• _QUOTED PASSAGE_
|---|
> On 11 Mar 2019, at 03:16, [email protected] wrote:
> 
> They say if information is lost, determination is toast.

That is not correct. If information is lost, reversibility is toast, but 
determination can be conserved.

Typically the Kestrek bird K is irreversible, as it eliminates information Kxy 
= x. From KSI you get S, but from S, even knowing it comes from the application 
of K, you cannot retrieve I. Similarly with addition and multiplication in 
arithmetic. From 18 you can’t guess it cames from 7 and 11. Erasing information 
is common.

Some does not tolerate that, so Church works in the base {I, B, W, C}, where I 
is [x]x, B is [x][y][z] x(yz), etc. 

That base is not combinatorial complete, but is still Turing complete, 
illustrating that we can do computation without eliminating any information. 
(None of I, B, C and X eliminates information)

But the quantum eliminates even the combinator W (Wxy = xyy), or the lamda 
expression [x][y]. xyy. That is, we cannot eliminate information, but we cannot 
duplicate it either!

Now, the problem is that the BCI combinator algebra are not Turing-complete. It 
is the core of the physical reality, and Turing universality needs the addition 
of modal “combinators”.




> But doesn't QM inherently affirm information loss? I mean, although, say, the 
> SWE can be run backward in time to reconstruct any wf it describes, we can 
> never reconstruct or play backward Born's rule, in the sense of knowing what 
> original particular state gave a particular outcome. That is, there is no 
> rule in QM to predict a particular outcome, so how can we expect, that given 
> some outcome, we can know from whence it arose? AG


You can run backward by discarding information. Born rule, or the projection 
inherent in the measurement discard information, when you abandon the collapse 
postulate. That is why “fusing” histories can be done by relative amnesia, and 
also that is how Church emulate “local kestrels” capable to “apparently 
eliminate information”, but only with selected objects, like the numbers. K n m 
= n 

A quantum computer (essentially irreversible during the processing) is Turing 
complete, and so can simulate all classical computers discarding information 
all the times, but in the details, everything is locally determinist and 
reversible.
|---|
• _GOAL OF THE EXERCISE_
According to the email exchange on information loss, what must be added to the BCI combinator algebra to obtain Turing universality?

• _RAW DATA_
|---|
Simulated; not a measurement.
{"formula": "Mg2SiO4", "space_group": "P-3m1", "property": "self-trapping of a carrier as a small polaron", "of": {"carrier": "electron"}, "method": {"name": "r²SCAN supercell at one k-point, searched from several distortions in PBEsol, with the carrier's self-interaction avoided by taking its energy from an orbital of the distorted, neutral cell and its forces from a run with a twentieth of it", "program": "VASP 6.6.1, with our DFT code for the permittivities", "known_error": "In 34 cases in oxides and halides, of which only three were free holes, it agreed with measurement on whether a carrier traps itself."}, "notes": ["A starting distortion around a single atom was calculated for Mg and Si, and for no other element.", "Only a few of the crystal's bonds and sites were distorted, so a trap elsewhere isn't ruled out.", "The remaining notes are on the crystal's structure and ground state.", "A real form can lie above another if it is made at high pressure or temperature. DFT can also misrank two forms, as r²SCAN puts rutile above anatase, and hcp Co above bcc.", "The gap in r²SCAN is typically 20 to 30% too narrow, by our tests."], "values": {"trapping_energy_eV": 0.0}, "structure": {"cell": {"a": 5.939, "c": 4.777}, "sites": [["Mg", "1a", 0, 0, 0], ["Mg", "3f", 0.5, 0, 0.5], ["Si", "2d", "1/3", "2/3", 0.073], ["O", "2d", "1/3", "2/3", 0.735], ["O", "6i", 0.1884, 0.8116, 0.2232]], "relaxed_in": "r²SCAN", "starting_structure": "a calculated one from the Materials Project"}, "ground_state": {"method": "r²SCAN", "program": "our DFT code", "energy_above_hull_meV_per_atom": 66, "magnetic_order": "none"}, "notes_on_the_results": {"notes": ["The supercell has 84 atoms, and its images lie 9.6 Å apart. In that cell, at one mean-value k-point, away from Γ, VASP relaxed four starting distortions with PBEsol, in which none bound the electron, and then the likeliest of them with r²SCAN. In r²SCAN, at that k-point, the undistorted cell's lowest empty orbital is 64% on O, 22% on Mg and 14% on Si, counting only what lies within spheres about the atoms, which would miss much of it if it is s-like.", "No self-trapped electron was found. From the likeliest starting structure it spread too far to count as localised in both functionals, even when the forces that it exerts on the atoms were artificially increased. So the trapping energy is given as 0. A large polaron, wider than the cell, isn't ruled out.", "The remaining notes are on the crystal's structure and ground state.", "The crystal lies 66 meV per atom above another structure of this formula, a measured one (COD 9014297) in space group Pnma."]}, "run_times": {"this_property": ["Our DFT code, r²SCAN single point (14 atoms, 80 k-points): 6 s on 4 vCPUs (AMD EPYC).", "Our DFT code, r²SCAN DFPT Γ-point phonons, permittivity and Born charges with their ground state (14 atoms, 80 k-points, further k-points of its own for the field's response): 19 s on 16 vCPUs (AMD EPYC).", "pydefect, finite-size charge corrections: 4 s on 4 vCPUs (Intel Xeon)."]}}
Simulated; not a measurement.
{"formula": "ZrNbMo2", "space_group": "P4/mmm", "property": "orbital make-up of the electronic states", "method": {"name": "r²SCAN, with Löwdin's projections of the states", "program": "our DFT code", "known_error": "In our tests on 61 crystals, our DFT code and VASP agreed within 0.05 eV on a centre and 1 point on a share nine times in ten, but another choice of orbitals often changes a share by 10 to 60% of itself, and typically moves a centre by 0.1 eV, or by 0.3 for an early metal's d and 0.7 for a metal's p."}, "notes": ["Our DFT code projects the states on free atoms' orbitals, made orthogonal by Löwdin's method, and our own script averages over energy, so counts and shares are approximate.", "A shell's centre is the mean energy of the middle 80% of its filled states, over all its element's atoms, and its marks are the means around their 10% and 90% points. Its count includes its share of the bonds, so a formally empty shell has one too.", "Energies are from the Fermi level, and states are counted down to −17 eV. A shell may have gaps between its marks, so its centre is a mean and needn't be a level. Weight in a distant band can pull a mark far out, and the centre too.", "Densities of states are of both spins, and are converged to about 5%, except beside narrow peaks and in dips. Those at the Fermi level are averaged over about 0.1 eV, so beside a steep edge they take in its tail.", "The rest of the states lies in shells that aren't named, such as most elements' outer s, or in no orbital, as between the atoms. Most metals' empty p shells aren't projected on, so their neighbours' counts and shares take in part of that weight."], "structure": {"cell": {"a": 3.256, "c": 6.636}, "sites": [["Zr", "1a", 0, 0, 0], ["Nb", "1b", 0, 0, 0.5], ["Mo", "2h", 0.5, 0.5, 0.2638]], "relaxed_in": "r²SCAN", "starting_structure": "a calculated one from the Alexandria database"}, "values": {"filled_shells": {"Zr 4d": {"electrons_per_atom": 3.0, "centre_eV": -1.65, "lower_mark_eV": -3.3, "upper_mark_eV": -0.3}, "Nb 4d": {"electrons_per_atom": 4.2, "centre_eV": -2.0, "lower_mark_eV": -3.5, "upper_mark_eV": -0.4}, "Mo 4d": {"electrons_per_atom": 5.3, "centre_eV": -1.69, "lower_mark_eV": -3.3, "upper_mark_eV": -0.3}}, "states_at_the_fermi_level_per_eV_per_atom": 1.07, "mean_states_per_eV_per_atom_in_ranges_from_the_fermi_level": {"−1.5 to 0 eV": 1.39, "−0.3 to 0 eV": 1.52, "0 to 0.3 eV": 0.8, "0 to 1.5 eV": 0.54}, "shares_at_the_fermi_level_percent": {"Mo 4d": 54, "Zr 4d": 17, "Nb 4d": 14, "the rest": 15}, "states_at_the_fermi_level_per_eV_per_atom_of_its_element": {"Zr 4d": 0.74, "Nb 4d": 0.61, "Mo 4d": 1.16}}, "ground_state": {"method": "r²SCAN", "program": "our DFT code", "energy_above_hull_meV_per_atom": 109, "magnetic_order": "none"}, "notes_on_the_results": {"notes": ["Within 1.5 eV of the Fermi level the density of states, per eV and atom and averaged over about 0.1 eV, is highest (1.78) at −0.40 eV. It stays above half of that from −2.08 to +0.08 eV, which reaches beyond those 1.5 eV. Within 1.5 eV of the Fermi level it is lowest (0.25) at +1.25 eV."]}, "run_times": {"this_property": ["Our DFT code, r²SCAN single point with density of states (4 atoms, 726 k-points, 4,000-point k-mesh for the density of states): 16 s on 4 vCPUs (AMD EPYC)."]}}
|---|
• _PROBLEM SOLUTION_
Modal “combinators”.